The Summer of Us
Other Editions of This Title:
Mass Market (6/1/2012)
At first, the only thing Gincy, Danielle, and Clare have in common is a desire to spend weekends away from the city. No-nonsense Gincy has worked hard to leave her small-town childhood behind. Danielle grew up with every advantage and is looking for a husband who'll fit neatly into her pampered life, while Clare is enjoying a last burst of independence before marrying her ambitious fiancé. Yet lazy beach days and warm, conversation-filled nights forge an unexpected connection. And over the course of one eventful summer, Gincy, Danielle, and Clare will discover that friendship isn't always measured in how well you know a person's past—but in opening each other's eyes to everything the future could hold. . .
"Nostalgia over real-life friendships lost and regained pulls readers into the story." –USA Today on Summer Friends
"It does the trick as a beach book and provides a touristy taste of Maine's seasonal attractions." —Publishers Weekly on The Family Beach House
Kensington, 9780758265739, 432pp.
Publication Date: May 1, 2011
About the Author
Conversation Starters from ReadingGroupChoices.com
In the beginning of the book, Gincy presents herself as “the go-to girl.” Clare says that she’s “pleasant and easy to please.” Danielle claims to have good self-esteem. In what way is each character right or wrong in her self-assessment? By the end of the book, how might each character’s self description have changed?
Gincy despises her brother Tommy for being a drunken,
unmotivated “dirtbag.” Danielle loves and to some extent idolizes her older brother, David, a successful doctor. Clare’s brothers, James and Philip, have little if anything to do with her, though she wishes they were close. How might the brother-sister relationship have influenced each character’s chosen lifestyle or romantic decisions?
Gincy dutifully loves her father, though until certain
events in this story, she hasn’t truly appreciated his capacity for caring. Clare respects her father though he only values her through the achievements of her fiancé. Danielle genuinely loves her father, and he adores her as his “little girl.” How might the father-daughter relationship have influenced each character’s chosen lifestyle or romantic decisions?

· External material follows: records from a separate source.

First-principles data

| crystal | symmetry | system | functional | remark | result | measured |
|---|---|---|---|---|---|---|
| Sn5BiSe6 | C2/m | (010) surface, 12.4 Å film | DFT-PBEsol | - | density of states within about 0.2 eV of the Fermi level 0.315 states/eV per atom | - |
| tetragonal Ti5WZn2 | I4/mmm, tetragonal | (100)-oriented surface, 6.8 Å thick | DFT-HSE06 | - | density of states within about 0.2 eV of the Fermi level 0.932 states/eV per atom | - |
| SrRhSn | P4/nmm | (100) surface, 13.4 Å film | HSEsol | - | density of states within about 0.2 eV of the Fermi level 0.430 states/eV per atom | - |
| Sc5Ag4Al | P4/mmm | (110) surface, 4.8 Å film | DFT-PBEsol | - | density of states within about 0.2 eV of the Fermi level 1.362 states/eV per atom | - |
| Ta3W4Cr | P4/mmm | (110) surface, 8.9 Å film | DFT-HSE06 | doubtful | density of states within about 0.2 eV of the Fermi level 0.508 states/eV per atom | - |
| Zr2Sn | P4/nmm | (100) surface, 4.1 Å film | r2SCAN+rVV10 | - | density of states within about 0.2 eV of the Fermi level 1.206 states/eV per atom | - |
| tetragonal Y5CuTe4 | I4/m, tetragonal | (110)-oriented surface, 20.1 Å thick | DFT-r2SCAN | doubtful: the average over energy may be far from the value at the Fermi level itself, and can even change the other way | density of states within about 0.2 eV of the Fermi level 0.396 states/eV per atom | - |
| monoclinic KAgF5 | C2/m, monoclinic | (100)-oriented surface, 12.7 Å thick | r2SCAN+D3(BJ) | - | density of states within about 0.2 eV of the Fermi level 0.068 states/eV per atom | - |
| Ti3Mo2Zn | - | (101) surface slab, approximately 9 Å thick, {310} in cubic notation, with zirconium replacing the outermost titanium | DFT-r2SCAN | - | density of states within about 0.2 eV of the Fermi level 1.032 states/eV per atom | - |
| tetragonal Sr4Ag | I4/m, tetragonal | (001)-oriented surface, 6.0 Å thick | r2SCAN+D3(BJ) | doubtful | density of states within about 0.2 eV of the Fermi level 1.118 states/eV per atom | - |
| hexagonal ZrNb3N4 | P-6m2, hexagonal | - | DFT-HSE06 | - | density of states within about 0.2 eV of the Fermi level 0.162 states/eV per atom | - |
| orthorhombic BaMg5Pt2 | Immm, orthorhombic | (010)-oriented surface, 8.2 Å thick | HSE12s | doubtful | density of states within about 0.2 eV of the Fermi level 0.444 states/eV per atom | - |
| hexagonal UPt3 | - | - | DFT (LDA) | - | density of states within about 0.2 eV of the Fermi level 1.812 states/eV per atom; spin polarisation near the Fermi level 64.78 %; largest spin moment on one atom 0.950 μB | ordered moment = 0.02 μB (MgCd3 type, for U, approximate value, neutron diffraction) |
| orthorhombic TiTaMo4 | Cmmm, orthorhombic | - | rev-vdW-DF2 | - | density of states within about 0.2 eV of the Fermi level 0.574 states/eV per atom | - |
| tetragonal Ti3Ru2Cu | P4/mmm, tetragonal | (101)-oriented surface, 8.7 Å thick | vdW-DF3-opt2 | - | density of states within about 0.2 eV of the Fermi level 0.993 states/eV per atom | - |
| tetragonal Rh5Zn | P4/mmm, tetragonal | - | DFT (LDA) | - | density of states within about 0.2 eV of the Fermi level 1.261 states/eV per atom | - |
| Ni2Zn2Ge | - | (10-10) surface slab, ca. 14 Å thick, in the ordered crystal's own setting, outermost Ni sites occupied by Co | DFT-PBEsol | - | density of states within about 0.2 eV of the Fermi level 0.551 states/eV per atom; spin polarisation near the Fermi level -12.94 %; largest spin moment on one atom 0.486 μB | - |
| tetragonal LaAuZn2In | I-4m2, tetragonal | (100)-oriented surface, 6.5 Å thick | DFT-PBEsol | doubtful | density of states within about 0.2 eV of the Fermi level 0.780 states/eV per atom | - |
| hexagonal Pd3Ni | P6_3/mmc, hexagonal | (0001)-oriented surface, 6.6 Å thick | DFT-r2SCAN | doubtful: the cells may be in different spin or electronic states, so their differences needn't come from the stated change | density of states within about 0.2 eV of the Fermi level 1.274 states/eV per atom; spin polarisation near the Fermi level -66.57 % | - |
| Y5PdTe4 | - | (110) surface slab, ca. 13 Å thick, in the ordered crystal's own setting, outermost Te sites occupied by S | DFT-HSE06 | - | density of states within about 0.2 eV of the Fermi level 0.604 states/eV per atom | - |
| orthorhombic SrMgGe3 | Cmcm, orthorhombic | - | TASK | - | density of states within about 0.2 eV of the Fermi level 0.255 states/eV per atom | - |
| orthorhombic CoPTe | Pmn2_1, orthorhombic | (100)-oriented surface, 3.6 Å thick | DFT-r2SCAN | - | density of states within about 0.2 eV of the Fermi level 0.652 states/eV per atom | - |
| monoclinic NbMoS4 | Cm, monoclinic | freestanding sheet, 1-layer slab | r2SCAN+rVV10 | - | density of states within about 0.2 eV of the Fermi level 0.452 states/eV per atom | - |
| Au5Cu | P4/mmm | (110) surface, 4.0 Å film | DFT-HSE06 | - | density of states within about 0.2 eV of the Fermi level 0.283 states/eV per atom | - |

Gincy has little love and no respect for her mother. Clare loves her mother, in spite of the fact that Mrs. Wellman’s dashed hopes for independence might have negatively influenced Clare’s ability to achieve the same. Danielle loves her mother but is wary of being smothered by her concern. How might the mother-daughter relationship have influenced each character’s chosen lifestyle or romantic decisions?
Talk about the notion of parental pressure and how each character to some extent misinterprets her parents’ expectations of her. For example, Gincy feels that her parents have no expectations for her and don’t even want her in their house. Clare assumes that her parents expect her to fail. Danielle thinks that her parents are eagerly awaiting her move back home. How might each character be right or wrong?
All three of the young women claim to have trouble forming friendships. Gincy has an unhealthy “mascot” sort of relationship with Sally, her office mate. Clare longs for the easy intimacy of childhood friendships. Danielle feels alienated from the girls with whom she grew up. Gincy, Clare, and Danielle’s coming together is partly a matter of timing; each character is ready, whether she knows it or not, to reach out to another person. What other factors might have contributed to the formation of this seemingly unlikely bond?
Gincy feels great remorse for her behavior after Sally
drunkenly declares her love. She feels that she has not
taken Sally seriously as a person, that she has “underestimated (Sally’s) capacity for joy and pain.” Do you think Gincy is right to feel remorse, or do you think she is being too hard on herself? How do her feelings about her behavior toward Sally relate to her grief over the suicide death of her colleague, and to the anxieties about her potential life as Rick’s partner?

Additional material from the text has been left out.